> _Work task_:
Repeat the material below exactly, line for line.

··· Data extract ···

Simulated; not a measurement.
{"formula": "BaSr2Y6O12", "space_group": "P-6", "property": "surface energy and band edges", "of": {"face": "(1 2 -3 0)", "terminations": ["Ba, with O at 0.46 Å, O at 0.92 Å, Y (out of SrY2O) at 1.18 Å, 2 O at 1.78 Å, SrY2O at 2.27 Å, half a plane of O at 2.49 Å and 2 O at 2.84 Å beneath it as cut", "half a plane of O, with SrYO (out of SrY2O) at 1.43 Å, 2 O at 1.90 Å, Y at 2.36 Å and Y at 2.64 Å beneath it as cut"]}, "method": {"name": "r²SCAN on a slab", "program": "dft"}, "notes": ["The cut isn't flat, but goes round some atoms.", "The cut breaks 8.5 Ba–O (2.79 to 3.05 Å), 6.4 Sr–O (2.54 to 2.58 Å) and 6.4 Y–O (2.23 to 2.31 Å) bonds per nm², besides 2.1 Sr–O (3.21 Å) contacts, for the two new faces together.", "The slab's two sides differ, so its energy and stress are their means, and any pair of numbers is in the order of the terminations.", "The slab is bare and stoichiometric. A learned potential (PET-OMat) chose its cut.", "The remaining notes are on the crystal's structure and ground state.", "The gap in r²SCAN is typically 20 to 30% too narrow, by our tests."], "caution": "Some of these results are doubtful; see the notes after them.", "values": {"mean_surface_energy_J_per_m2": null, "ionisation_energy_eV": null, "electron_affinity_eV": null}, "structure": {"cell": {"a": 10.29, "c": 3.437}, "sites": [["Ba", "1a", 0, 0, 0], ["Sr", "1c", "1/3", "2/3", 0], ["Sr", "1f", "2/3", "1/3", 0.5], ["Y", "3j", 0.3481, 0.0016, 0], ["Y", "3k", 0.0022, 0.6552, 0.5], ["O", "3j", 0.1153, 0.806, 0], ["O", "3j", 0.5219, 0.3932, 0], ["O", "3k", 0.1232, 0.5197, 0.5], ["O", "3k", 0.2798, 0.1011, 0.5]], "relaxed_in": "r²SCAN", "starting_structure": "a calculated one from the Materials Project", "slab": {"atoms": 126, "thickness_A": 20.2, "surface_cell": {"a": 3.44, "b": 27.22, "gamma": 90.0}}}, "ground_state": {"method": "r²SCAN", "program": "dft", "energy_above_hull_meV_per_atom": 16, "magnetic_order": "none"}, "notes_on_the_results": {"notes": ["As cut, the slab has an electric field inside, from a polar cut or from charge that passes between its sides, and it wasn't relaxed. Another termination of this face needn't have one. Such a field tilts a slab's levels, and makes its energy depend on its thickness. So its figures are unreliable, and none is given as a value."], "on_the_method": {"known_error": "None applies, since it gives no value."}}, "run_times": {"this_property": ["The learned potential PET-OMat, first guess at the structure, which DFT may not use (21 atoms): 13 s on 4 vCPUs (AMD EPYC).", "The learned potential PET-OMat, screening and relaxations of candidate slabs, 4 runs (at most 128 atoms): from 86 s (1 face) to 4.2 min (10 faces) on 16 vCPUs, summing to 11 min.", "r²SCAN single point, 19 runs: from 16 s (42 atoms, 30 k-points) to 20 min (126 atoms, 32 k-points, cell with vacuum) on 16 vCPUs, summing to 89 min.", "r²SCAN single point, 4 runs: from 18 s (21 atoms, 36 k-points) to 86 s (42 atoms, 8 k-points, cell with vacuum) on 4 vCPUs (Intel Xeon), summing to 3.0 min.", "r²SCAN relaxation in a fixed cell, 4 runs (cell with vacuum): from 22 s (42 atoms, 10 k-points, 6 steps) to 2.5 min (126 atoms, 3 k-points, 7 steps) on 16 vCPUs, summing to 7.2 min.", "r²SCAN single point with band energies, 2 runs (cell with vacuum): 1.8 min (63 atoms, 12 k-points, bands at 23 k-points) and 3.7 min (126 atoms, 6 k-points, bands at 17 k-points) on 16 vCPUs.", "r²SCAN single point with band energies (21 atoms, 24 k-points, bands at 1 k-point): 15 s on 4 vCPUs (Intel Xeon).", "HSE06 single point, 3 runs: from 69 s (21 atoms, 24 k-points) to 2.1 min (42 atoms, 8 k-points, cell with vacuum) on 16 vCPUs, summing to 4.8 min.", "Together these used 31 vCPU-hours.", "These runs were for 7 cuts of its faces together."]}}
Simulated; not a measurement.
{"formula": "Mg2GaSi", "space_group": "P2_1/m", "property": "electric field gradients and quadrupole couplings", "method": {"name": "r²SCAN", "program": "dft", "known_error": "In our tests on 74 crystals, 83 quadrupole couplings of various elements lay typically 10% from the measured ones, and within 25% four times in five, though small ones can be far off."}, "notes": ["The gradients are for atoms at rest. Vzz is the tensor's principal value of largest size. A coupling is the size of eQVzz/h, for the isotope's tabulated quadrupole moment Q (Stone, IAEA, INDC(NDS)-0833, 2021). A site's number counts its element's sites in the structure's order."], "caution": "Some of these results are doubtful; see the notes after them.", "structure": {"cell": {"a": 5.194, "b": 3.915, "c": 7.784, "beta": 104.09}, "sites": [["Mg", "2e", 0.2008, 0.25, 0.4293], ["Mg", "2e", 0.7113, 0.25, 0.9317], ["Ga", "2e", 0.6263, 0.25, 0.2895], ["Si", "2e", 0.1387, 0.25, 0.7896]], "relaxed_in": "r²SCAN", "starting_structure": "a calculated one from the Alexandria database"}, "values": {"sites": {"Mg1": {"Vzz_1e21_V_per_m2": -0.84, "asymmetry": 0.37, "isotope": "25Mg", "quadrupole_coupling_size_MHz": 4.05, "highest_NQR_line_MHz": 1.18}, "Mg2": {"Vzz_1e21_V_per_m2": -0.71, "asymmetry": 0.46, "isotope": "25Mg", "quadrupole_coupling_size_MHz": 3.43, "highest_NQR_line_MHz": 0.99}, "Ga": {"Vzz_1e21_V_per_m2": -2.25, "asymmetry": 0.32, "Vzz_axis": "towards a neighbouring Mg", "isotope": "69Ga", "quadrupole_coupling_size_MHz": 9.3, "highest_NQR_line_MHz": 4.73}, "Si": {"Vzz_1e21_V_per_m2": 0.95, "asymmetry": 0.97}}}, "ground_state": {"method": "r²SCAN", "program": "dft", "energy_above_hull_meV_per_atom": 54, "magnetic_order": "none"}, "notes_on_the_results": {"notes": ["By Löwdin's projections, Ga's p orbital along the axis of Vzz holds 1.08 electrons, and the two across it 1.02 each on average. These counts move charge from anions to cations, so they compare only between sites with like neighbours, and to about 0.03 electron. In our tests an imbalance of under 0.2 electron followed the gradient poorly.", "At Mg1, Mg2 and Si, a coarser mesh of k-points may change the gradient by up to a quarter, or by 0.04 × 10²¹ V/m² where it is small.", "Where the asymmetry is near 1, Vzz's sign and axis say little.", "The remaining notes are on the crystal's structure and ground state.", "Another structure of this formula, one built by analogy with a form of Ca₂GaSi, in space group Amm2, lies 7 meV per atom below the crystal."]}, "run_times": {"this_property": ["r²SCAN single point with electric field gradients, 2 runs (8 atoms): 7 s (1,188 k-points) and 16 s (2,574 k-points) on 16 vCPUs (AMD EPYC).", "r²SCAN single point (8 atoms, 560 k-points): 10 s on 16 vCPUs (Intel Xeon).", "Together these used 8.8 vCPU-minutes."]}}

···

> _Your solution_:
Simulated; not a measurement.
{"formula": "BaSr2Y6O12", "space_group": "P-6", "property": "surface energy and band edges", "of": {"face": "(1 2 -3 0)", "terminations": ["Ba, with O at 0.46 Å, O at 0.92 Å, Y (out of SrY2O) at 1.18 Å, 2 O at 1.78 Å, SrY2O at 2.27 Å, half a plane of O at 2.49 Å and 2 O at 2.84 Å beneath it as cut", "half a plane of O, with SrYO (out of SrY2O) at 1.43 Å, 2 O at 1.90 Å, Y at 2.36 Å and Y at 2.64 Å beneath it as cut"]}, "method": {"name": "r²SCAN on a slab", "program": "dft"}, "notes": ["The cut isn't flat, but goes round some atoms.", "The cut breaks 8.5 Ba–O (2.79 to 3.05 Å), 6.4 Sr–O (2.54 to 2.58 Å) and 6.4 Y–O (2.23 to 2.31 Å) bonds per nm², besides 2.1 Sr–O (3.21 Å) contacts, for the two new faces together.", "The slab's two sides differ, so its energy and stress are their means, and any pair of numbers is in the order of the terminations.", "The slab is bare and stoichiometric. A learned potential (PET-OMat) chose its cut.", "The remaining notes are on the crystal's structure and ground state.", "The gap in r²SCAN is typically 20 to 30% too narrow, by our tests."], "caution": "Some of these results are doubtful; see the notes after them.", "values": {"mean_surface_energy_J_per_m2": null, "ionisation_energy_eV": null, "electron_affinity_eV": null}, "structure": {"cell": {"a": 10.29, "c": 3.437}, "sites": [["Ba", "1a", 0, 0, 0], ["Sr", "1c", "1/3", "2/3", 0], ["Sr", "1f", "2/3", "1/3", 0.5], ["Y", "3j", 0.3481, 0.0016, 0], ["Y", "3k", 0.0022, 0.6552, 0.5], ["O", "3j", 0.1153, 0.806, 0], ["O", "3j", 0.5219, 0.3932, 0], ["O", "3k", 0.1232, 0.5197, 0.5], ["O", "3k", 0.2798, 0.1011, 0.5]], "relaxed_in": "r²SCAN", "starting_structure": "a calculated one from the Materials Project", "slab": {"atoms": 126, "thickness_A": 20.2, "surface_cell": {"a": 3.44, "b": 27.22, "gamma": 90.0}}}, "ground_state": {"method": "r²SCAN", "program": "dft", "energy_above_hull_meV_per_atom": 16, "magnetic_order": "none"}, "notes_on_the_results": {"notes": ["As cut, the slab has an electric field inside, from a polar cut or from charge that passes between its sides, and it wasn't relaxed. Another termination of this face needn't have one. Such a field tilts a slab's levels, and makes its energy depend on its thickness. So its figures are unreliable, and none is given as a value."], "on_the_method": {"known_error": "None applies, since it gives no value."}}, "run_times": {"this_property": ["The learned potential PET-OMat, first guess at the structure, which DFT may not use (21 atoms): 13 s on 4 vCPUs (AMD EPYC).", "The learned potential PET-OMat, screening and relaxations of candidate slabs, 4 runs (at most 128 atoms): from 86 s (1 face) to 4.2 min (10 faces) on 16 vCPUs, summing to 11 min.", "r²SCAN single point, 19 runs: from 16 s (42 atoms, 30 k-points) to 20 min (126 atoms, 32 k-points, cell with vacuum) on 16 vCPUs, summing to 89 min.", "r²SCAN single point, 4 runs: from 18 s (21 atoms, 36 k-points) to 86 s (42 atoms, 8 k-points, cell with vacuum) on 4 vCPUs (Intel Xeon), summing to 3.0 min.", "r²SCAN relaxation in a fixed cell, 4 runs (cell with vacuum): from 22 s (42 atoms, 10 k-points, 6 steps) to 2.5 min (126 atoms, 3 k-points, 7 steps) on 16 vCPUs, summing to 7.2 min.", "r²SCAN single point with band energies, 2 runs (cell with vacuum): 1.8 min (63 atoms, 12 k-points, bands at 23 k-points) and 3.7 min (126 atoms, 6 k-points, bands at 17 k-points) on 16 vCPUs.", "r²SCAN single point with band energies (21 atoms, 24 k-points, bands at 1 k-point): 15 s on 4 vCPUs (Intel Xeon).", "HSE06 single point, 3 runs: from 69 s (21 atoms, 24 k-points) to 2.1 min (42 atoms, 8 k-points, cell with vacuum) on 16 vCPUs, summing to 4.8 min.", "Together these used 31 vCPU-hours.", "These runs were for 7 cuts of its faces together."]}}
Simulated; not a measurement.
{"formula": "Mg2GaSi", "space_group": "P2_1/m", "property": "electric field gradients and quadrupole couplings", "method": {"name": "r²SCAN", "program": "dft", "known_error": "In our tests on 74 crystals, 83 quadrupole couplings of various elements lay typically 10% from the measured ones, and within 25% four times in five, though small ones can be far off."}, "notes": ["The gradients are for atoms at rest. Vzz is the tensor's principal value of largest size. A coupling is the size of eQVzz/h, for the isotope's tabulated quadrupole moment Q (Stone, IAEA, INDC(NDS)-0833, 2021). A site's number counts its element's sites in the structure's order."], "caution": "Some of these results are doubtful; see the notes after them.", "structure": {"cell": {"a": 5.194, "b": 3.915, "c": 7.784, "beta": 104.09}, "sites": [["Mg", "2e", 0.2008, 0.25, 0.4293], ["Mg", "2e", 0.7113, 0.25, 0.9317], ["Ga", "2e", 0.6263, 0.25, 0.2895], ["Si", "2e", 0.1387, 0.25, 0.7896]], "relaxed_in": "r²SCAN", "starting_structure": "a calculated one from the Alexandria database"}, "values": {"sites": {"Mg1": {"Vzz_1e21_V_per_m2": -0.84, "asymmetry": 0.37, "isotope": "25Mg", "quadrupole_coupling_size_MHz": 4.05, "highest_NQR_line_MHz": 1.18}, "Mg2": {"Vzz_1e21_V_per_m2": -0.71, "asymmetry": 0.46, "isotope": "25Mg", "quadrupole_coupling_size_MHz": 3.43, "highest_NQR_line_MHz": 0.99}, "Ga": {"Vzz_1e21_V_per_m2": -2.25, "asymmetry": 0.32, "Vzz_axis": "towards a neighbouring Mg", "isotope": "69Ga", "quadrupole_coupling_size_MHz": 9.3, "highest_NQR_line_MHz": 4.73}, "Si": {"Vzz_1e21_V_per_m2": 0.95, "asymmetry": 0.97}}}, "ground_state": {"method": "r²SCAN", "program": "dft", "energy_above_hull_meV_per_atom": 54, "magnetic_order": "none"}, "notes_on_the_results": {"notes": ["By Löwdin's projections, Ga's p orbital along the axis of Vzz holds 1.08 electrons, and the two across it 1.02 each on average. These counts move charge from anions to cations, so they compare only between sites with like neighbours, and to about 0.03 electron. In our tests an imbalance of under 0.2 electron followed the gradient poorly.", "At Mg1, Mg2 and Si, a coarser mesh of k-points may change the gradient by up to a quarter, or by 0.04 × 10²¹ V/m² where it is small.", "Where the asymmetry is near 1, Vzz's sign and axis say little.", "The remaining notes are on the crystal's structure and ground state.", "Another structure of this formula, one built by analogy with a form of Ca₂GaSi, in space group Amm2, lies 7 meV per atom below the crystal."]}, "run_times": {"this_property": ["r²SCAN single point with electric field gradients, 2 runs (8 atoms): 7 s (1,188 k-points) and 16 s (2,574 k-points) on 16 vCPUs (AMD EPYC).", "r²SCAN single point (8 atoms, 560 k-points): 10 s on 16 vCPUs (Intel Xeon).", "Together these used 8.8 vCPU-minutes."]}}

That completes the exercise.